TASK DIRECTIONS: Your answer should be the exact lines of the data below from the one containing "moment 0.48 μB/atom" through the one containing "atom 11.1 Å3/atom"; please include nothing else.

RECORDS FOR THE TASK:

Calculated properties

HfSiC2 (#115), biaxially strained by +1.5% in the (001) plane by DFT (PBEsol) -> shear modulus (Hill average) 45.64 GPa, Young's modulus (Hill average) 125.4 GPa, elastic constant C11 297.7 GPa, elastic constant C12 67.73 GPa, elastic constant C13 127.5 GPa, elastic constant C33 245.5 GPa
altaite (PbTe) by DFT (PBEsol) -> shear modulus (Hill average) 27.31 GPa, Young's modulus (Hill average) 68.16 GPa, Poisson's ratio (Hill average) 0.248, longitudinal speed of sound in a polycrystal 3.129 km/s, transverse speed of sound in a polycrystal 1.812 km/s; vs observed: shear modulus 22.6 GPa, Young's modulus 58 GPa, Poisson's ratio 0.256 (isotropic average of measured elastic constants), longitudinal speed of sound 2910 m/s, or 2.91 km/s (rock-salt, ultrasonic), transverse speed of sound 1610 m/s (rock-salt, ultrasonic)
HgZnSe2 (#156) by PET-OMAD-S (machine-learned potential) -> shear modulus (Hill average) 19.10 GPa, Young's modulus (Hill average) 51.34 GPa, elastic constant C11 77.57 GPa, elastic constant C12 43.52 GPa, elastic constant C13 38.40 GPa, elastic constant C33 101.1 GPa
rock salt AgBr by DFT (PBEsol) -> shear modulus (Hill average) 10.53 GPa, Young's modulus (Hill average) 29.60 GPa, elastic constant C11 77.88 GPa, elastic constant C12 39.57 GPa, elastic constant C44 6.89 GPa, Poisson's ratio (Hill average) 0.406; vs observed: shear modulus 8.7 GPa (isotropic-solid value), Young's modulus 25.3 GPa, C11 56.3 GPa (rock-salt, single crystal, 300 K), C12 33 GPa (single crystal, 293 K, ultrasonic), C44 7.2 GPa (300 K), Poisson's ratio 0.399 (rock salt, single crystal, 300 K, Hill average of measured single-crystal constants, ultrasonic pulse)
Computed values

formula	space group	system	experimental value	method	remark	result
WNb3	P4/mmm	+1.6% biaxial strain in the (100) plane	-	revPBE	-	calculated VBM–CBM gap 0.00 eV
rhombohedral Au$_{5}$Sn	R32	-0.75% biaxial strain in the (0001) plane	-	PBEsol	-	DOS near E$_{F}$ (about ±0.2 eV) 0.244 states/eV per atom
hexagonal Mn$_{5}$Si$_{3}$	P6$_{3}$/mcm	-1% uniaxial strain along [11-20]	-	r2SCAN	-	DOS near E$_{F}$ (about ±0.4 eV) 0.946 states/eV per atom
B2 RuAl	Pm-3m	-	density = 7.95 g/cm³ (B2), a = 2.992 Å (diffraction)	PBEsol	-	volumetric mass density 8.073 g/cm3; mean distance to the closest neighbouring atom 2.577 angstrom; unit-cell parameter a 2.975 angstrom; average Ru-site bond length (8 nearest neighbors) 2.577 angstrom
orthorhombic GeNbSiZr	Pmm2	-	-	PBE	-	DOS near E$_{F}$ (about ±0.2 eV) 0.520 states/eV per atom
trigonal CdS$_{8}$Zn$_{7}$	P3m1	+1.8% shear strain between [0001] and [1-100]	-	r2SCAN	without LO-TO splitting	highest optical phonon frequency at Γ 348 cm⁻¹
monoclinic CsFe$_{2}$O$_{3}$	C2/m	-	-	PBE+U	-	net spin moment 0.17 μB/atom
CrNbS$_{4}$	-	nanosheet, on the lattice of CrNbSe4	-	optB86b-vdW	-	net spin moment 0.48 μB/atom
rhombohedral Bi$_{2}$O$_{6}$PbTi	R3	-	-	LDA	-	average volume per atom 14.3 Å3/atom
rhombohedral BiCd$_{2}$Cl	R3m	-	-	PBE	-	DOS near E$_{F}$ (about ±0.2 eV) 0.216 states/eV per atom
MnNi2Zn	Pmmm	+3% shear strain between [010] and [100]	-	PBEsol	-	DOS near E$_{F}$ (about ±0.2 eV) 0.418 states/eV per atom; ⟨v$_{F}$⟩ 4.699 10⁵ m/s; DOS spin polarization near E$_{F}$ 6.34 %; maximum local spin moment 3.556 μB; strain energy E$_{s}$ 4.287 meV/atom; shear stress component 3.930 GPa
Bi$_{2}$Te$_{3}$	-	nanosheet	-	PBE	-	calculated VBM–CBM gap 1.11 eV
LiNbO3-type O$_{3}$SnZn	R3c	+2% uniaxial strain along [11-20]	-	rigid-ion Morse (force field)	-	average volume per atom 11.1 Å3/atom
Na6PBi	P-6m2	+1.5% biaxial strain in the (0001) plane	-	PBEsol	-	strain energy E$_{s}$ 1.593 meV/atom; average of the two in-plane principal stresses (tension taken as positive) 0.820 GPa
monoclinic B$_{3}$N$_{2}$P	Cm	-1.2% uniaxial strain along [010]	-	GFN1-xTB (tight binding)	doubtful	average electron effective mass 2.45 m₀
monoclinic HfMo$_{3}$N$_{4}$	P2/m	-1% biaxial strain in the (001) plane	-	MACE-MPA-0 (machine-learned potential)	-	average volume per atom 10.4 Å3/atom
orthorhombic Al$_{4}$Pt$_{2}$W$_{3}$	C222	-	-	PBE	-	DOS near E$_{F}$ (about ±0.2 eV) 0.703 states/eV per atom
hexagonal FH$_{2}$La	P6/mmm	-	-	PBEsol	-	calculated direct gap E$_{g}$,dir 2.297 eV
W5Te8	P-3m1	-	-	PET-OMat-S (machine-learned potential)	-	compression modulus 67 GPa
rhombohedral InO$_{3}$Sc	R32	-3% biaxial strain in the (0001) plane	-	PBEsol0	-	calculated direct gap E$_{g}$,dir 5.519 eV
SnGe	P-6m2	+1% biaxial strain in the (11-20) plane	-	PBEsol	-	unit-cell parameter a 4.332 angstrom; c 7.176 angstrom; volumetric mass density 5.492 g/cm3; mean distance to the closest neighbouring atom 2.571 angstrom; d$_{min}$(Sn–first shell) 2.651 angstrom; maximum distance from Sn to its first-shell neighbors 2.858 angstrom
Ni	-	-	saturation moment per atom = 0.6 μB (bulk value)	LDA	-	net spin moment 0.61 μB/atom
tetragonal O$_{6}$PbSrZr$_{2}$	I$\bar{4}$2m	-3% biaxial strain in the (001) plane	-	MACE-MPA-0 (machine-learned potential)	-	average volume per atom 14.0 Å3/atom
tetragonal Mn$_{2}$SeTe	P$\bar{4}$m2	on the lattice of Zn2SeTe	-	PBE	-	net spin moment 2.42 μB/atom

RESULT OF THIS TASK:
CrNbS$_{4}$	-	nanosheet, on the lattice of CrNbSe4	-	optB86b-vdW	-	net spin moment 0.48 μB/atom
rhombohedral Bi$_{2}$O$_{6}$PbTi	R3	-	-	LDA	-	average volume per atom 14.3 Å3/atom
rhombohedral BiCd$_{2}$Cl	R3m	-	-	PBE	-	DOS near E$_{F}$ (about ±0.2 eV) 0.216 states/eV per atom
MnNi2Zn	Pmmm	+3% shear strain between [010] and [100]	-	PBEsol	-	DOS near E$_{F}$ (about ±0.2 eV) 0.418 states/eV per atom; ⟨v$_{F}$⟩ 4.699 10⁵ m/s; DOS spin polarization near E$_{F}$ 6.34 %; maximum local spin moment 3.556 μB; strain energy E$_{s}$ 4.287 meV/atom; shear stress component 3.930 GPa
Bi$_{2}$Te$_{3}$	-	nanosheet	-	PBE	-	calculated VBM–CBM gap 1.11 eV
LiNbO3-type O$_{3}$SnZn	R3c	+2% uniaxial strain along [11-20]	-	rigid-ion Morse (force field)	-	average volume per atom 11.1 Å3/atom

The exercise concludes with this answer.